Soft Actor-Critic (SAC)

Maximum entropy RL: maximize reward + entropy of the policy:

J(pi) = sum_t E[r_t + alpha * H(pi(.|s_t))]

Encourages exploration (high entropy = more random)
alpha is automatically tuned
Off-policy (uses replay buffer)
Continuous action spaces. State-of-the-art for robotics.

Model-Based RL

Learn a dynamics model and use it for planning.

MuZero

Learns three components without explicit environment model:

Representation: h(observation) -> hidden state
Dynamics: g(hidden_state, action) -> next_hidden_state, reward
Prediction: f(hidden_state) -> policy, value

Planning: use learned model with Monte Carlo Tree Search (MCTS) at each step.
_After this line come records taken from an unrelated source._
1. Ti2V3C4 (C2/m): SOGGA volume 10 Å³/atom
2. WTiZr2S8 (C2/m): PET-MAD-S 1.6 (machine-learned potential) elastic Debye temperature 314.7 K
3. Cd5SeTe4 (R-3m): r2SCAN density 7.063 g/cm³, mean distance to the nearest neighbour 2.986 Å, lattice constant a 4.238 Å, lattice constant c 52.22 Å, mean distance from the Cd site to its 6 nearest neighbours 3.004 Å
4. Pt3Au6ZnHg2 (Cmm2): r2SCAN+SOC density of states within about 0.4 eV of the Fermi level 0.318 states/eV per atom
Calculated properties

In the lab, InTe (P63/mmc) shows a band gap of 1.8 eV (film, 2 layers, scanning tunnelling spectroscopy). PBEsol+D3(BJ) predicts that InTe (P63/mmc) (remark: doubtful: the gap is so narrow that the bands may be crossed or inverted) has a calculated minimum direct band gap of 0.418 eV.
HSE06@PBE gives the barium aluminum hafnium oxide BaAl2HfO6 (R32) (P = 4.5 GPa) a calculated minimum direct band gap of 5.055 eV.
PW91 predicts that B2 MgAg (Pm-3m) has a near-Fermi-level density of states (DOS, window half-width ≈ 0.2 eV) of 0.287 states/eV per atom and a mean Fermi speed of 12.66 10⁵ m/s.
GFN1-xTB (tight binding) gives SnSi2Ge3 (Imm2) (ε_biax = +1.2% in the (001) plane) a frequency of the lowest Γ-point optical mode (negative values denote imaginary frequencies) of 53.92 cm⁻¹.
PBE gives MnFe2CoNi8 (Pmm2) (+1.6% biaxial strain in the (010) plane, other dimensions held) an average nearest-neighbor distance ⟨d_NN⟩ of 2.514 Å, a minimum first-shell coordination distance d_min of Co of 2.488 Å and a maximum distance from Co to its first-shell neighbors of 2.583 Å.
r2SCAN predicts that HgZnSe2 (P3m1) (+2% biaxial strain in the (0001) plane) has a mean atomic volume of 26.7 Å3/atom.
In the lab, unstrained CrVO4 (phase II) shows a band gap of 2.6 eV. WC predicts that CrVO4 (I41md) (+2.25% shear strain between [100] and [001]) has a calculated E_g of 0.00 eV.
In the lab, LiNbO3 (R3c) shows a band gap of 4.0 eV (approximate value). HSE06@PBE predicts that ferroelectric LiNbO3 (R3c) has a calculated E_g of 5.46 eV.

Achieved superhuman performance in Go, chess, Atari, and other games without knowing the rules.

Dyna Architecture

Interleave real experience with simulated experience from the learned model:

1. Take real action, observe transition
2. Update Q from real experience
3. Update model from real experience
4. For k steps: sample from model, update Q from simulated experience

Exploration Strategies

Strategy	Description
Epsilon-greedy	Random action with probability epsilon
Boltzmann	Sample from softmax(Q/tau)
UCB	Select argmax Q(a) + c*sqrt(ln(t)/N(a))
Intrinsic motivation	Reward curiosity/novelty (ICM, RND)
Thompson sampling	Sample from posterior over Q-values
Count-based	Bonus inversely proportional to visit count